As far as I'm aware, the only city that had a social credit trial was Suining. The article you linked refers to a flying blacklist due to legal issues. That's a far cry from any "social credit" system.
Your understanding of the current state of the social credit initiatives is severely lacking.
I suggest these articles. The source blog is a welcome change from the kind of lazy reporting on China typically seen in Western media (the editor was even featured in a Xinhua/CGTN segment), although the topics are still influenced by the lurid, pseudo-pornographic fetishizing of Chinese social issues by many Western China-watchers (hence the blog's recent blocking by the GFW).
In short, the various pilot social credit initiatives, both public and private, in China have already begun impacting citizens' liberties, even though the proposed national social credit system is nowhere close to being implemented. Whether these impacts of social credit systems constitute government "overreach," "abuses," or are "unfair" is up for debate.

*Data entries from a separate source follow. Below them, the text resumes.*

First-principles data

Task: estimate the r2SCAN shifted to the HSE06 gap result for CsSb2F7 (No. 15).
Answer: refractive index at 589 nm (at 41° from c) 1.59, refractive index at 589 nm (along b) 1.63 and refractive index at 589 nm (at 48° from a) 1.68

Task: estimate the r²SCAN result for HfZrTiNi4As4 (No. 6).
Answer: field gradient Vzz (Hf) -8.33 ×10²¹ V/m², field gradient's asymmetry (Hf) 0.61, quadrupole coupling size (Hf) 679 MHz, highest NQR line (Hf) 140 MHz, field gradient Vzz (Zr) 5.55 ×10²¹ V/m² and field gradient's asymmetry (Zr) 1

Task: estimate the r2SCAN+rVV10 result for CsYTiS4 (P21/m).
Answer: field gradient Vzz (Ti) -3.15 ×10²¹ V/m², field gradient's asymmetry (Ti) 0.68, quadrupole coupling size (Ti) 18.8 MHz and highest NQR line (Ti) 3.84 MHz

Task: estimate the r²SCAN result for calcium platinum silicide (CaPtSi) (No. 198).
Answer: permittivity at 633 nm (ε1) 2.2 and permittivity at 633 nm (ε2) 25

According to r2SCAN, WMoN2 in Pmc21 (+1.5% biaxial strain in the (100) plane) has a first-shell Mo bond distance (max.) of 2.271 Å and a strain perpendicular to the (100) plane of -0.833 %.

Compound & Case & Functional & Remark & Result \\
\hline
chlorine-passivated (2×1) reconstruction of the germanium (001) surface, outside the reaction site & reaction SiH3CH3(g) → SiH2CH3* + H* (dissociative adsorption) at the two atoms of one dimer (bare Ge and bare Ge), 2.56 nm² simulation cell & HSE06-D3(BJ)//r²SCAN+rVV10 & r2SCAN+rVV10 missed its lab check on barriers & activation barrier (from the adsorbed state) 0.82 eV; transition-state energy (relative to the separated reactants) -0.23 eV; reverse barrier 1.70 eV \\
amorphous phase of In-Ga-Zn-O with 2:1:1 cation stoichiometry & Ga atom (bonded to 4 O at 1.79 to 1.88 Å), no defects, quench #5 & r²SCAN with semicore states & such values missed their lab check; a learned potential made the glass & quadrupole coupling C_Q of ⁷¹Ga -15.8 MHz \\
clean Cu(111) & reaction Hf(NEtMe)4 → C12H31HfN4* + H* (by C-H scission; Hf(NEtMe)4 = tetrakis(ethylmethylamido)hafnium) at a full inhibitor layer of butylphosphonic acid (bound by BuPO3H2 → PC4H10O3* + ½ H2; 5.4 per nm²), supercell area 1.48 nm², p_gas = 10 Pa & transition-state theory on r²SCAN+rVV10 & not checked against measurements; a surface atom is drawn up, over an unknown barrier; from a constrained structure, not a true saddle; the final products' energy is unknown; with estimated vibrations & log10 of the net rate per site in s⁻¹, ignoring competing reactions (150 °C) -46.0; log10 of the net rate per site in s⁻¹, ignoring competing reactions (250 °C) -38.1; log10 of the net rate per site in s⁻¹, ignoring competing reactions (350 °C) -32.6 \\
low-density a-InGaZnO4 model with ρ = 5.53 g·cm⁻³ & O atom (neighbours Ga at 1.82 Å (which has 4 O), Ga at 1.89 Å (3 O), In at 2.06 Å (5 O); 3.01 Å from the defect) at an O vacancy (charge 0; the missing O was bonded to 2 In, 1 Ga and 1 Zn; nearest metals Ga at 1.4 Å, Zn at 1.6 Å, In at 2.5 Å, In at 2.9 Å and Ga at 3.1 Å), broadening of 1 eV, energy axis shifted so the ZnO peak matches experiment & r²SCAN with half a core hole & such values missed their lab check; a learned potential made the glass & onset of the O K-edge absorption (where the cross-section reaches 0.25 Mb) 532.43 eV; centroid of the O K-edge absorption (over 528 to 548 eV) 539.02 eV; peak energy of the O K-edge absorption (the only peak) 537.9 eV \\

Calculated properties

According to DFT (PBEsol), a neutral aluminum monovacancy (V<sub>Al</sub>) in Y<sub>3</sub>Al<sub>2</sub>InN<sub>6</sub> (P31m, no. 157) (36-atom cell) has a net spin magnetization integrated over the cell of 3 μ_B and a max. atomic spin moment m<sub>s</sub> of 0.415 μ_B.

At the DFT (PBEsol) level, Sb substituting for Ge (site 2 of 5) in SiGe5N8 (Pm) (20% Sb) (remark: doubtful: the moment doesn't fit the electron count, so bands are partly filled on this k-mesh) shows a net spin magnetization integrated over the cell of 0.864 μ_B and a max. atomic spin moment m<sub>s</sub> of 0.258 μ_B.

There are certainly many unofficial institutions and programs in the West, all based in some form on one's "credit" - whether or not in the traditional financial sense - that can ruin numerous aspects of an individual's life and future (and of course not just those related to your credit score). Perhaps it is better to have the government centralize and fulfill the requirements of many different institutions within society to obtain some idea of an individual's trustworthiness. Otherwise you get how it is in the West, where many gray-area practices exist for determining various forms of "credit" that can be difficult to comprehend or even be aware of.